__What is needed__:
Both the line below containing "HSE06 gives a neutral Si" and the line containing "r2SCAN predicts that substitutional I", along with every line between them, should be repeated exactly; no other line belongs in the answer.

+-------+

HISS predicts that a neutral Pd vacancy in FePd2Ni5 in I4/mmm (32-atom cell) (remark: doubtful: the cells may be in different spin or electronic states, so their differences needn't come from the stated change) has an electronic DOS in a window of about ±0.4 eV centered on the Fermi energy of 0.222 states/eV per atom, a degree of spin polarisation around E<sub>F</sub> of -7.79 %, a total spin moment per cell of 32.05 μ_B and a highest spin moment of any atom of 3.316 μ_B.
r2SCAN gives TiFeSi in Pnma an electronic DOS in a window of about ±0.4 eV centered on the Fermi energy of 0.401 states/eV per atom.
HSE06 gives a neutral N interstitial in La2Pt2Pd4B in I4/mmm (36-atom cell) an electronic DOS in a window of about ±0.4 eV centered on the Fermi energy of 0.225 states/eV per atom.
HSE06 gives a neutral vanadium-on-Ti antisite defect in cubic TiV<sub>3</sub> in Fm-3m, cubic (32-atom simulation cell) an electronic DOS in a window of about ±0.4 eV centered on the Fermi energy of 1.289 states/eV per atom.
r2SCAN predicts that PuFe3B2 in P6/mmm (remark: doubtful: the cells may be in different spin or electronic states, so their differences needn't come from the stated change) has an electronic DOS in a window of about ±0.4 eV centered on the Fermi energy of 0.980 states/eV per atom, a degree of spin polarisation around E<sub>F</sub> of 58.48 % and a highest spin moment of any atom of 5.093 μ_B.
HSE06 predicts that W2RhCo in I4/mmm has an electronic DOS in a window of about ±0.4 eV centered on the Fermi energy of 0.384 states/eV per atom.
PBEsol predicts that cubic Ni<sub>3</sub>Si in Pm-3m, cubic has an electronic DOS in a window of about ±0.4 eV centered on the Fermi energy of 0.628 states/eV per atom.
r²SCAN+rVV10 predicts that substitutional Si on the Al site in monoclinic Ni<sub>5</sub>Al<sub>2</sub>Ge in C2/m, monoclinic (1/8 substitution) (remark: doubtful: the average over energy may be far from the value at the Fermi level itself, and can even change the other way) has an electronic DOS in a window of about ±0.4 eV centered on the Fermi energy of 0.528 states/eV per atom.
HSE06 gives a neutral Ca vacancy defect in orthorhombic CaLaNi<sub>4</sub>In<sub>2</sub> in Pmm2, orthorhombic (32-atom simulation cell) an electronic DOS in a window of about ±0.4 eV centered on the Fermi energy of 0.528 states/eV per atom.
AM05 gives substitutional Ta on the Ti site in tetragonal Ti<sub>2</sub>MoSb in P4/mmm, tetragonal (1/16 substitution) an electronic DOS in a window of about ±0.4 eV centered on the Fermi energy of 0.729 states/eV per atom.
rev-vdW-DF2 gives CaPtGe in P213 an electronic DOS in a window of about ±0.4 eV centered on the Fermi energy of 0.320 states/eV per atom.
HSE06 gives a neutral B-on-Ga antisite defect in tetragonal YRu<sub>2</sub>Ga<sub>2</sub>B in P4/mmm, tetragonal (24-atom simulation cell) an electronic DOS in a window of about ±0.4 eV centered on the Fermi energy of 0.247 states/eV per atom.
rVV10 gives trigonal Hf<sub>3</sub>S<sub>3</sub>Se<sub>2</sub>Te in P3m1, trigonal (remark: doubtful) an electronic DOS in a window of about ±0.4 eV centered on the Fermi energy of 0.197 states/eV per atom.
r2SCAN predicts that Co2FeSi in Fm-3m has an electronic DOS in a window of about ±0.4 eV centered on the Fermi energy of 0.389 states/eV per atom, a degree of spin polarisation around E<sub>F</sub> of -29.93 % and a highest spin moment of any atom of 3.055 μ_B. In the lab, it shows an ordered moment of 2.6 μB (L2_1 full Heusler, for Fe, 300 K, XMCD at L2).
TASK predicts that trigonal ordered TaSnS<sub>3.5</sub>Se<sub>0.5</sub> in P3m1, trigonal has an electronic DOS in a window of about ±0.4 eV centered on the Fermi energy of 0.272 states/eV per atom.
r²SCAN+SOC gives substitutional Pb on the Si site in tetragonal YRe<sub>4</sub>Si<sub>2</sub> in P4<sub>2</sub>/mnm, tetragonal (1/8 substitution) an electronic DOS in a window of about ±0.4 eV centered on the Fermi energy of 0.442 states/eV per atom.
r²SCAN+rVV10 predicts that substitutional Pd on the Mn site in C38-type MnAlGe (1/8 substitution) has an electronic DOS in a window of about ±0.4 eV centered on the Fermi energy of 0.373 states/eV per atom, a degree of spin polarisation around E<sub>F</sub> of 12.90 %, a total spin moment per cell of 17.93 μ_B and a highest spin moment of any atom of 2.950 μ_B.
r2SCAN predicts that substitutional Nb on the Sc site (7-fold site) in rhombohedral Sc<sub>4</sub>Ir<sub>3</sub> in R-3m, rhombohedral (1/16 substitution) has an electronic DOS in a window of about ±0.4 eV centered on the Fermi energy of 0.477 states/eV per atom.
rev-vdW-DF2 gives orthorhombic TaW<sub>2</sub>B<sub>4</sub> in Immm, orthorhombic an electronic DOS in a window of about ±0.4 eV centered on the Fermi energy of 0.323 states/eV per atom.
r2SCAN predicts that a neutral interstitial O atom in trigonal CuAl<sub>5</sub> in P-3m1, trigonal (24-atom simulation cell) has an electronic DOS in a window of about ±0.4 eV centered on the Fermi energy of 0.320 states/eV per atom.
OFR2 predicts that substitutional Hf on the Zr site in hexagonal ZrVB<sub>4</sub> in P6/mmm, hexagonal (1/4 substitution) has an electronic DOS in a window of about ±0.4 eV centered on the Fermi energy of 0.340 states/eV per atom.
HSE12 predicts that hexagonal TiNi<sub>3</sub>Ge<sub>2</sub> in P6<sub>3</sub>/mmc, hexagonal has an electronic DOS in a window of about ±0.4 eV centered on the Fermi energy of 0.427 states/eV per atom.
mBEEF gives substitutional Mo on the Nb site in tetragonal Nb<sub>2</sub>Ni in I4/mcm, tetragonal (1/16 substitution) an electronic DOS in a window of about ±0.4 eV centered on the Fermi energy of 1.020 states/eV per atom.
LDA predicts that a neutral Sc-on-Zn antisite defect in cubic Sc<sub>3</sub>ZnO in Pm-3m, cubic (40-atom simulation cell) has an electronic DOS in a window of about ±0.4 eV centered on the Fermi energy of 0.709 states/eV per atom.
r2SCAN gives a neutral Al-on-Ru antisite defect in cubic RuCoAl in F-43m, cubic (24-atom simulation cell) an electronic DOS in a window of about ±0.4 eV centered on the Fermi energy of 0.649 states/eV per atom, a degree of spin polarisation around E<sub>F</sub> of -36.99 %, a total spin moment per cell of 18.81 μ_B and a highest spin moment of any atom of 1.949 μ_B.
HSE06 predicts that substitutional Ge on the O site in tetragonal CuO in P4<sub>2</sub>/mmc, tetragonal (dopant: Ge, 5%) has an electronic DOS in a window of about ±0.4 eV centered on the Fermi energy of 0.311 states/eV per atom.
HSE06 gives a neutral Si vacancy defect (site 1 of 8) in triclinic Sn<sub>3</sub>Ge<sub>3</sub>Si<sub>8</sub> in P1, triclinic (42-atom simulation cell) an electronic DOS in a window of about ±0.4 eV centered on the Fermi energy of 0.113 states/eV per atom.
r2SCAN predicts that tetragonal LaPtGa<sub>2</sub>Al<sub>4</sub> in P4/mmm, tetragonal has an electronic DOS in a window of about ±0.4 eV centered on the Fermi energy of 0.202 states/eV per atom.
r2SCAN predicts that substitutional I on the Se site (site 3 of 4) in 6R-TaSe<sub>2</sub> in R3m, rhombohedral (1/16 substitution) has an electronic DOS in a window of about ±0.4 eV centered on the Fermi energy of 0.433 states/eV per atom.
HSE06 predicts that Al substituting for Zn in La6CoZn2 in P-62m (1 in 6) has an electronic DOS in a window of about ±0.4 eV centered on the Fermi energy of 0.963 states/eV per atom.
rev-vdW-DF2 gives CaZrIr4Si4 in P4/mmm an electronic DOS in a window of about ±0.4 eV centered on the Fermi energy of 0.311 states/eV per atom.
HSE06 gives monoclinic PtSTe in C2/m, monoclinic an electronic DOS in a window of about ±0.4 eV centered on the Fermi energy of 0.169 states/eV per atom.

+-------+

__Answer to this task__:
HSE06 gives a neutral Si vacancy defect (site 1 of 8) in triclinic Sn<sub>3</sub>Ge<sub>3</sub>Si<sub>8</sub> in P1, triclinic (42-atom simulation cell) an electronic DOS in a window of about ±0.4 eV centered on the Fermi energy of 0.113 states/eV per atom.
r2SCAN predicts that tetragonal LaPtGa<sub>2</sub>Al<sub>4</sub> in P4/mmm, tetragonal has an electronic DOS in a window of about ±0.4 eV centered on the Fermi energy of 0.202 states/eV per atom.
r2SCAN predicts that substitutional I on the Se site (site 3 of 4) in 6R-TaSe<sub>2</sub> in R3m, rhombohedral (1/16 substitution) has an electronic DOS in a window of about ±0.4 eV centered on the Fermi energy of 0.433 states/eV per atom.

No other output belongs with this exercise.